══ PASSAGE PROVIDED

And then in the trace format, we could do:

<data:gfp:field>

And the 'data' will flag us to how to print the data.

For userland, there could be a file in:

/debug/tracing/events/data_types/gfp/format

That will show that format. Yes we duplicate some of the code, but it
it would solve these types of issues.

-- Steve





2009-06-10 14:39:24

by Mathieu Desnoyers

[permalink] [raw]
Subject: Re: [PATCH 00/11] [GIT PULL] more updates for the tag format

* Steven Rostedt ([email protected]) wrote:
>
> On Wed, 10 Jun 2009, Theodore Tso wrote:
>
> > On Wed, Jun 10, 2009 at 01:11:40PM +0200, Fr?d?ric Weisbecker wrote:
> > > Well, indeed I had worries, but I discussed about it with Steven and
> > > now I actually
> > > think this new tag format is much more powerful than printf style.
> > > It brings a cleaner, and much higher level way to control the data exports.
> > >
> > > But it would be nice to read some opinions from end users (end
> > > developers) of TRACE_EVENT().
> >
> > Maybe I'm missing something, but looks like the this new format, while
> > simpler and easier to read, doesn't have support for using a more
> > complicated C expression as a printk argument. For example:
> >
> > TP_printk("dev %s ino %lu mode %d uid %u gid %u blocks %llu",
> > jbd2_dev_to_name(__entry->dev), __entry->ino, __entry->mode,
> > __entry->uid, __entry->gid, __entry->blocks)

════

◆ WHAT YOU HAVE TO DO ◆
In the mailing-list excerpt above, what file path is suggested for userland to see the gfp format?

══ EXERCISE DATA

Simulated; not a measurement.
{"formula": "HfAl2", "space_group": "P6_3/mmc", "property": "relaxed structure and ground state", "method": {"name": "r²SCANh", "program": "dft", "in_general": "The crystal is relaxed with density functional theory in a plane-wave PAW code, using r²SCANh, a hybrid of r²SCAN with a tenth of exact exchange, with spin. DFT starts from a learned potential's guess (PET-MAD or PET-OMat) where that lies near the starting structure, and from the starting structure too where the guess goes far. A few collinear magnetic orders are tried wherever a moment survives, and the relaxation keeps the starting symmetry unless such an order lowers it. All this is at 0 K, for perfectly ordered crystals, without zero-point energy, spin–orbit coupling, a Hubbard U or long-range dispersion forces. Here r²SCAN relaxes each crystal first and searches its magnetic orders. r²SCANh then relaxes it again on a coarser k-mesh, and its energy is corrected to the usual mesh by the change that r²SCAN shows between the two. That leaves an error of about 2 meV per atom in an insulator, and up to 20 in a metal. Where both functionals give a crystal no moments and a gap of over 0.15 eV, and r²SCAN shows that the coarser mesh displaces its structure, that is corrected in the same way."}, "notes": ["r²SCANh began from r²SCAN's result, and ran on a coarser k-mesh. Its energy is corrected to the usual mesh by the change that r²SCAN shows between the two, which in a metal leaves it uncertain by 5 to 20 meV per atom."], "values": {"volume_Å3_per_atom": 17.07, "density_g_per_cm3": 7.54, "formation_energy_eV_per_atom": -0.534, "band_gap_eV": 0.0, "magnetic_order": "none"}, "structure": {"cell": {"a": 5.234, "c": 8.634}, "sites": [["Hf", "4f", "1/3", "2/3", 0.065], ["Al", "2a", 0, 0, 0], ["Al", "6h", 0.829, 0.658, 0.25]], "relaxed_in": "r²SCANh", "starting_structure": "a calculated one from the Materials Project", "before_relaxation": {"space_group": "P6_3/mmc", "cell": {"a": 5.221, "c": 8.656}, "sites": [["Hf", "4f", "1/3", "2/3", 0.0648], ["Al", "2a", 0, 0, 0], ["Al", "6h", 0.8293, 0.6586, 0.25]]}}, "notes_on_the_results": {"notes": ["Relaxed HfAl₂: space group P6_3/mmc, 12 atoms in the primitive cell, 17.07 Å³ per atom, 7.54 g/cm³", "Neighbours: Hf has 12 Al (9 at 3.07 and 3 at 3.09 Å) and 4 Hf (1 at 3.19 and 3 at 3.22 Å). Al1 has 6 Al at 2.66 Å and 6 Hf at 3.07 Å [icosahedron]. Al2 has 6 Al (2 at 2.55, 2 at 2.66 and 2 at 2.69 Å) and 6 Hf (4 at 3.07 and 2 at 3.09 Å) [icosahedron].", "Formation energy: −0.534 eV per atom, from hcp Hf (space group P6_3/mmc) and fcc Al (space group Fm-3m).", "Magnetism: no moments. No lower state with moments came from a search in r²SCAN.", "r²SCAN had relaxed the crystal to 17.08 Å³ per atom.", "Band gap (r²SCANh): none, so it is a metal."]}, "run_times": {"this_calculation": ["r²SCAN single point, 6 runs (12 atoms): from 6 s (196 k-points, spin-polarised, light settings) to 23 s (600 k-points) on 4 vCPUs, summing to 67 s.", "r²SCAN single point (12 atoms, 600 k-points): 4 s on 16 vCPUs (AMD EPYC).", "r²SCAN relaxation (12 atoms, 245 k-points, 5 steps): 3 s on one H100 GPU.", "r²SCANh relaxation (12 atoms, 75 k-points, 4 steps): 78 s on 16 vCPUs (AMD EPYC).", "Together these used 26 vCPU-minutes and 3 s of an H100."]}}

════

◆ REPLY ◆
/debug/tracing/events/data_types/gfp/format